Problem
Of the lines in the data below, count the ones holding the string "photoemission", and answer with that number only.
>>>>
First-principles data

* zinc-blende GaAs (F-43m), (110) surface, 4.0 Å film: HSE03 ionization energy 5.53 eV; vs experiment: ionisation energy 5.56 eV ((110) face)
* GaN3Sc2(0 0 1) (#139), 19.7 Å thick film: LDA ionization energy 3.88 eV
* β-GaSe (P63/mmc), sheet, 2 layers: MS2 ionization energy 5.72 eV; vs experiment: GaSe (P-6m2): ionisation energy 5.4 eV (ultraviolet photoemission in ultrahigh vacuum)
* HfS8TiZr2, nanosheet: SCAN ionization energy 6.65 eV
* orthorhombic GeS (#62), nanosheet, number of layers: 1: rVV10 ionization energy 5.12 eV; vs experiment: GeS (orthorhombic (GeS-type, Pnma)): ionisation energy 5.7 eV (photoemission)
* orthorhombic MgN2Si(1 0 0) (#33), 13.2 Å thick film: GGA-PBE ionization energy 4.78 eV
* MgZnS2 (R3m), (11-20) surface, 7.8 Å film: HSE06@PBE ionization energy 7.04 eV
* GePtZr(1 1 0) (#216), 8.7 Å thick film: WC ionization energy 3.63 eV
* HfO4Sn(0 1 0) (#11), 6.9 Å thick film: PBE0@PBE ionization energy 8.56 eV
* zincblende BP(1 1 0), 20.8 Å thick film: r2SCAN+D3(BJ) ionization energy 5.66 eV
* CaClF(11-20) (#194), 5.9 Å thick film: r²SCAN ionization energy 6.92 eV
* ε-GaTe, nanosheet, 3L: PBE+rVV10L ionization energy 4.70 eV; vs experiment: GaTe (C2/m): ionisation energy 4.95 eV
* w-BN (P63mc), (10-10) surface, 8.9 Å film: HSE06@PBE ionization energy 7.19 eV
* zincblende CdSe(1 1 0), 8.8 Å thick film: GGA-PBEsol ionization energy 5.79 eV; vs experiment: CdSe (phase not stated): ionisation energy 6.62 eV (single crystal, (110) face, 1x1 surface)
* guanajuatite (Bi2Se3), (1 0 0) face, 17.5 Å thick film: HSE06@PBE ionization energy 5.72 eV
* GeO4Ti(0 1 0) (#65), 9.6 Å thick film: r²SCAN ionization energy 7.77 eV
* InGa5Se4S2, sheet: GGA-PBEsol (remark: doubtful) ionization energy 5.95 eV
* Zr4S4TeSe3, sheet: GGA-PBEsol ionization energy 5.43 eV
* CsLiO4Te(1 0 0) (#82), 12.1 Å thick film: GGA-PBE ionization energy 6.65 eV
* TlGeF3, Cd substituting for Tl in a sheet, 1 in 4: GGA-PBEsol (remark: doubtful) ionization energy 4.06 eV
* Hf2Se6Zr (#12), nanosheet, 2L: LDA ionization energy 5.69 eV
<<<<
Exercise answer
2